Beverly Hills is a 5.7 square mile city with 32,000 residents and a daytime population of 200,000. According to the FBI, nationwide, the average number of sworn officers was 2.4 per 1,000 inhabitants. With 145 sworn officers, Beverly Hills number is 4.5 per thousand residents, twice the national average. That is 36 more officers than the 3.4 per thousand that the IACP suggests, but may be reasonable taking into account the high tourist traffic and wealth of Beverly Hills. It doesn’t suggest a shortage of police officers.

“If you look at the crime in Beverly Hills, we average about 125 crimes a month,” says Stainbrook. “If we didn’t have Rite Aid, CVS, and Neiman Marcus, we’d be down about 25 crimes, and we’d probably be under 100 a month on most months. Because most of our crime is actually in those three businesses, maybe add one other business in there. And most of them are petty crimes. We had some nice drop in crime and our aggravated assaults.”

Stainbrook notes that Beverly Hills received a $4.5 million grant to fight organized retail theft and expects to execute on that grant for the over the next three years of performance period.

Except for progressive candidate Robin Rowe, all nine of the other candidates for Beverly Hills City Council want to hire more police officers beyond what is planned.

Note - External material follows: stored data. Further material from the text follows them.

Calculated properties

CoPtSi (F-43m) was studied in WC, where its density of states within about 0.2 eV of the Fermi energy equals 0.487 states/eV per atom and its average electron speed at the Fermi level equals 5.940 10⁵ m/s.
TaNbN (Cm) was studied in LDA, where its density of states within about 0.2 eV of the Fermi energy equals 0.368 states/eV per atom.
Ba2MnMoO6 (Fm-3m) (at 4 GPa) was studied in LDA, where its density of states within about 0.2 eV of the Fermi energy equals 0.343 states/eV per atom, its spin polarisation near the Fermi level equals 18.99 % and its largest on-site spin moment equals 3.561 Bohr magnetons. In experiments on Ba2MnMoO6 (Fm-3m) at ambient pressure, the ordered moment is 3.87 μB (for Mn, 1.5 K, neutron powder diffraction).
Br2N2NbSc (P-6m2) was studied in PBEsol, where its density of states within about 0.2 eV of the Fermi energy equals 0.727 states/eV per atom.
Within PBE, VGeSi (I4mm) is found to have a density of states within about 0.2 eV of the Fermi energy of 0.415 states/eV per atom.
Within LDA, iron trichloride (P6_3/mcm) is found to have a density of states within about 0.2 eV of the Fermi energy of 0.720 states/eV per atom, a spin polarisation near the Fermi level of -99.16 % and a largest on-site spin moment of 0.939 Bohr magnetons. In experiments on FeCl3 (R-3), the ordered moment is 4.3 μB (for Fe, 4.2 K, neutron diffraction).
Within PBE, Bi2SnZn (R3m) (+3% shear strain between [11-20] and [0001]) is found to have a density of states within about 0.2 eV of the Fermi energy of 0.170 states/eV per atom, an average electron speed at the Fermi level of 5.656 10⁵ m/s, an E_strain of 1.080 meV/atom and a τ of 0.277 GPa.
Within PBE, Nb3Ru4Ti (P4/mmm) (-3.6% biaxial strain in the (001) plane, other dimensions held) is found to have a density of states within about 0.2 eV of the Fermi energy of 1.072 states/eV per atom, an E_strain of 70.58 meV/atom and an average in-plane stress (σ_xx + σ_yy)/2 (tensile > 0) of -20.73 GPa.
cubic tantalum(IV) carbide (-1.5% uniaxial strain along [001]) was studied in revPBE, where its density of states within about 0.2 eV of the Fermi energy equals 0.322 states/eV per atom, its average electron speed at the Fermi level equals 9.408 10⁵ m/s, its E_strain equals 6.174 meV/atom and its uniaxial tensile stress (negative in compression) equals -11.39 GPa.
Within PBE, Ta2Se5 (Cmmm) is found to have a density of states within about 0.2 eV of the Fermi energy of 0.605 states/eV per atom.
Within AM05, AgPd (P3m1) (-1.2% biaxial strain in the (11-20) plane) is found to have a density of states within about 0.2 eV of the Fermi energy of 0.695 states/eV per atom, an average electron speed at the Fermi level of 4.369 10⁵ m/s, an E_strain of 3.030 meV/atom and an average in-plane stress (σ_xx + σ_yy)/2 (tensile > 0) of -2.671 GPa.
Within PBEsol, C2Zr3 (P6_3/mmc) is found to have a density of states within about 0.2 eV of the Fermi energy of 0.237 states/eV per atom.
NbMoN2 (P-3m1) was studied in PBE, where its density of states within about 0.2 eV of the Fermi energy equals 0.384 states/eV per atom and its average electron speed at the Fermi level equals 6.146 10⁵ m/s.
SiC (P63/mmc) was studied in PBE, where its density of states within about 0.2 eV of the Fermi energy equals 0.118 states/eV per atom.
SrCu2As2 (P-3m1) was studied in r2SCAN, where its density of states within about 0.2 eV of the Fermi energy equals 0.665 states/eV per atom.
Within r2SCAN, Al2NiRh (P4/mmm) (at 6 GPa) is found to have a density of states within about 0.2 eV of the Fermi energy of 0.391 states/eV per atom and an average electron speed at the Fermi level of 4.991 10⁵ m/s.
ordered Hf0.5Zr0.5N (P4/mmm) was studied in rev-vdW-DF2, where its density of states within about 0.2 eV of the Fermi energy equals 0.297 states/eV per atom and its average electron speed at the Fermi level equals 10.55 10⁵ m/s.
MoO6Re (P4mm) (+2% uniaxial strain along [100]) was studied in LDA, where its density of states within about 0.2 eV of the Fermi energy equals 0.161 states/eV per atom.
PbSiSn2 (R3m) (on the lattice of Sn2GeSi) was studied in LDA, where its density of states within about 0.2 eV of the Fermi energy equals 0.085 states/eV per atom.
Within PBEsol, Al2CuPt (P2/m) (+3% biaxial strain in the (001) plane, other dimensions held) is found to have a density of states within about 0.2 eV of the Fermi energy of 0.343 states/eV per atom, an average electron speed at the Fermi level of 7.185 10⁵ m/s, an E_strain of 26.67 meV/atom and an average in-plane stress (σ_xx + σ_yy)/2 (tensile > 0) of 9.476 GPa.
Within PBEsol, Al2NbRu4Ti (R-3m) is found to have a density of states within about 0.2 eV of the Fermi energy of 0.556 states/eV per atom.
Within LDA, AlBrCuN (R3m) is found to have a density of states within about 0.2 eV of the Fermi energy of 0.380 states/eV per atom and an average electron speed at the Fermi level of 3.222 10⁵ m/s.
AuCoGe4Ni2 (Pm) was studied in PBE, where its density of states within about 0.2 eV of the Fermi energy equals 0.337 states/eV per atom.
Within PBE, gadolinium hexaboride (Pm-3m) (remark: doubtful) is found to have a density of states within about 0.2 eV of the Fermi energy of 0.283 states/eV per atom and a spin polarisation near the Fermi level of -68.07 %.
fcc cobalt metal was studied in PBEsol, where its density of states within about 0.2 eV of the Fermi energy equals 1.135 states/eV per atom, its average electron speed at the Fermi level equals 3.794 10⁵ m/s, its spin polarisation near the Fermi level equals -73.36 %, its Hill shear modulus equals 119.0 GPa, its Hill-averaged Young's modulus equals 307.3 GPa and its single-crystal elastic constant C11 equals 341.3 GPa. In the lab, Co (Fm-3m) shows a Young's modulus of 199.7 GPa (β (fcc), 298 K) and a C11 of 225 GPa (298 K). In the lab, Co (P63/mmc) shows a shear modulus of 80 GPa (298 K).
Within LDA (VWN), CaPb2Zn2 (P4/nmm) is found to have a density of states within about 0.2 eV of the Fermi energy of 0.287 states/eV per atom.
Co3GeSi2Ti3 (P-62m) (at 6 GPa) was studied in PBE, where its density of states within about 0.2 eV of the Fermi energy equals 0.737 states/eV per atom.
NbSe2Te2W (P3m1) (+3% biaxial strain in the (0001) plane) was studied in LDA, where its density of states within about 0.2 eV of the Fermi energy equals 0.576 states/eV per atom.
Within PBE, PtNi5Al2 (R-3m) (at 6 GPa) is found to have a density of states within about 0.2 eV of the Fermi energy of 0.740 states/eV per atom.
Within PBE, rutile molybdenum(IV) oxide (+1.2% uniaxial strain along [001]) (remark: doubtful) is found to have a density of states within about 0.2 eV of the Fermi energy of 0.269 states/eV per atom and a spin polarisation near the Fermi level of 73.83 %.
Within WC, LuMg3 (Pm-3m) is found to have a density of states within about 0.2 eV of the Fermi energy of 0.798 states/eV per atom and an average electron speed at the Fermi level of 5.240 10⁵ m/s.
Li2ScTa (Pmm2) (+1.5% uniaxial strain along [100]) was studied in PBE (remark: doubtful: the average over energy may be far from the value at the Fermi level itself, and can even change the other way), where its density of states within about 0.2 eV of the Fermi energy equals 0.735 states/eV per atom.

Note: Readers may wonder how being staffed at 145 sworn officers today, and Beverly Hills increasing staffing to 150 or 152 as budgeted, can be considered being fully staffed and having enough police officers. Aren’t they needing to hire more to reach 150? BHPD has already been hiring the officers to reach 150, as the staffing process takes 18 months to two years, from applying, to being a fully trained officer who has been background-checked, completed six months of police academy, and had six months of field training. BHPD is also over-hiring officers to overlap officers retiring, to stay fully staffed during transitions.